_ABOUT THIS TASK_
Word for word, repeat the lines of the records from the one containing "P 2.332 8.025 -4.071" through the last line, both included.

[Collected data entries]
⁂

Relaxed structures: Ga2AlPAs2

In Ga2AlPAs2, one P atom in 4 (next to 2 Al and 2 Ga) was replaced by N, Si or Te. All runs used one cell of 24 atoms, in which the atoms and the lattice relaxed.

Ga2AlPAs2 (Pm), relaxed in PBEsol (VASP):
{"group": "Pm", "cell": {"a": 6.854, "b": 3.958, "c": 9.688, "beta": 90.03}, "sites": [["Al", "1b", 0.1666, 0.5, 0.3404], ["Al", "1b", 0.5, 0.5, 0], ["As", "1a", 0.6668, 0, 0.0867], ["As", "1a", 0.9999, 0, 0.7468], ["As", "1b", 0.1664, 0.5, 0.0868], ["As", "1b", 0.5, 0.5, 0.747], ["Ga", "1a", 0.3335, 0, 0.6597], ["Ga", "1a", 0.667, 0, 0.3401], ["Ga", "1a", 0, 0, 0.9996], ["Ga", "1b", 0.833, 0.5, 0.6601], ["P", "1a", 0.3337, 0, 0.416], ["P", "1b", 0.833, 0.5, 0.4167]]}

N substituting for P (next to 2 Al and 2 Ga) in Ga2AlPAs2 (Pm), 1 in 4, relaxed in PBEsol (VASP):
24
Lattice="-6.7568 3.892 -0.0102 6.7568 3.892 0.0102 -0.0145 3.892 -9.547" pbc="T T T"
Al 3.341 5.803 -9.485
Al -3.416 5.873 -9.495
Ga -0.016 7.784 -9.528
As 0.041 3.892 -7.173
As -3.426 5.888 -7.052
As -0.009 7.784 -7.12
As 3.33 5.788 -7.042
Ga -1.143 5.815 -6.309
Ga 5.614 5.861 -6.299
Ga 2.245 7.784 -6.258
Ga 2.212 3.892 -5.993
N 2.188 3.892 -3.96
P -1.108 5.828 -3.975
P 5.648 5.848 -3.965
P 2.212 7.784 -3.932
Al 1.273 2.218 -3.365
Al 1.273 5.566 -3.365
Ga -2.274 3.892 -3.294
Ga 4.311 3.892 -3.288
As 1.156 2 -0.92
As 1.156 5.784 -0.92
As -2.248 3.892 -0.846
As 4.456 3.892 -0.806
Ga 0.038 7.784 -0.134

Si substituting for P (next to 2 Al and 2 Ga) in Ga2AlPAs2 (Pm), 1 in 4, relaxed in PBEsol (VASP):
24
Lattice="-6.8752 3.963 0.0343 6.8752 3.963 -0.0343 0.0486 3.963 -9.7345" pbc="T T T"
Ga 0.037 3.963 -9.686
Ga 0.05 7.926 -9.729
As 0.045 3.963 -7.253
As -3.394 5.936 -7.287
As 3.481 5.953 -7.321
As 0.033 7.926 -7.27
Ga 2.369 3.963 -6.415
Ga -1.111 5.941 -6.401
Ga 5.764 5.948 -6.435
Ga 2.333 7.926 -6.426
Si 2.295 3.963 -4.053
P 5.741 5.936 -4.081
P 2.315 7.926 -4.064
P -1.135 5.953 -4.046
Ga -2.268 3.963 -3.31
Al -5.729 5.92 -3.269
Al 1.147 5.969 -3.303
Ga -2.282 7.926 -3.336
As 4.601 3.963 -0.904
As 1.131 1.962 -0.834
As -2.287 3.963 -0.846
As 1.131 5.964 -0.834
Al 3.447 5.932 -0.04
Al -3.428 5.957 -0.006

Te substituting for P (next to 2 Al and 2 Ga) in Ga2AlPAs2 (Pm), 1 in 4, relaxed in PBEsol (VASP):
24
Lattice="-6.965 4.0126 -0.0138 6.965 4.0126 0.0138 -0.0196 4.0126 -9.7572" pbc="T T T"
Ga -0.038 4.013 -9.699
As -0.055 4.013 -7.253
As -3.469 5.98 -7.328
As 3.496 6.058 -7.314
As -0.018 8.025 -7.297
Ga -4.65 8.025 -6.729
Ga 2.287 8.025 -6.454
Ga -1.172 6.04 -6.442
Ga 5.793 5.997 -6.428
P -1.173 5.999 -4.072
P 5.792 6.039 -4.058
P 2.332 8.025 -4.071
Te 2.314 4.013 -4.037
Ga -2.332 4.013 -3.332
Al -5.94 5.801 -3.243
Al 1.025 6.237 -3.229
Ga -2.05 8.025 -3.237
As -2.326 4.013 -0.863
As 1.148 1.989 -0.792
As 4.662 4.013 -0.809
As 1.148 6.036 -0.792
Ga -0.019 4.013 -0.012
Al -3.477 6.02 -0.04
Al 3.488 6.018 -0.026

⁂

_WORKED SOLUTION_
P 2.332 8.025 -4.071
Te 2.314 4.013 -4.037
Ga -2.332 4.013 -3.332
Al -5.94 5.801 -3.243
Al 1.025 6.237 -3.229
Ga -2.05 8.025 -3.237
As -2.326 4.013 -0.863
As 1.148 1.989 -0.792
As 4.662 4.013 -0.809
As 1.148 6.036 -0.792
Ga -0.019 4.013 -0.012
Al -3.477 6.02 -0.04
Al 3.488 6.018 -0.026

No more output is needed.